Daily Reading 20200513

Example-Guided Style-Consistent Image Synthesis from Semantic Labeling

posted on: CVPR2019

In this paper, they present a method for example guided image synthesis with style-consistency from general-form semantic labels. They mainly focus on face, dance and street view image synthesis tasks. Based on pix2pixHD, their network contains 1) a generator, with semantic map x, style example I and its corresponding label F(I) as input and output a synthetic image; 2) a standard discriminator to distinguish real images from fake ones given conditional inputs; and 3) a style consistency discriminator to detect whether the synthetic output and the guidance image I are style-compatible, which operates on image pairs. During network training, they propose to sample style-consistent and style-inconsistent image pairs from video to provide style awareness to the model.
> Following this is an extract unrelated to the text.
First-principles data

Q: What does r2SCAN+rVV10 give for a surface Ni atom (bonded to 5 Si, and to Al of the adsorbate; 0.1 Å below the adsorbate-free surface's top heavy atom) beside intact adsorbed AlMe2Cl on bare NiSi(010), in the setting Pnma, whose b is the shortest axis (coverage 0.89 per nm²) (remark: the thin slab distorts; the surface is metastable, as it has a lower form; at best metastable, as a reacted form is lower)?
A: The length of the shortest nickel–silicon bond is 2.27 Å, the longest Ni–Si bond length is 2.57 Å and the r(Ni_surf–Al_ads) is 2.43 Å.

They also introduce the style consistency adversarial losses as well as the semantic consistency loss with adaptive weights to produce plausible results. They perform qualitative and quantitative comparison in several applications.

Pros:

  1. In the past, image-to-image synthesis is difficult to tell whether the network has learned a new data distribution. The style image of this article gives different data distribution types, so this network can output different data distributions.

Cons:

  1. Though they build their network based on pix2pixHD, they don’t apply that multi-scale architecture and limit the input size to 256*256.

  2. The results could be effected significantly by the performance of the state-of-the-art semantic labeling function F (·).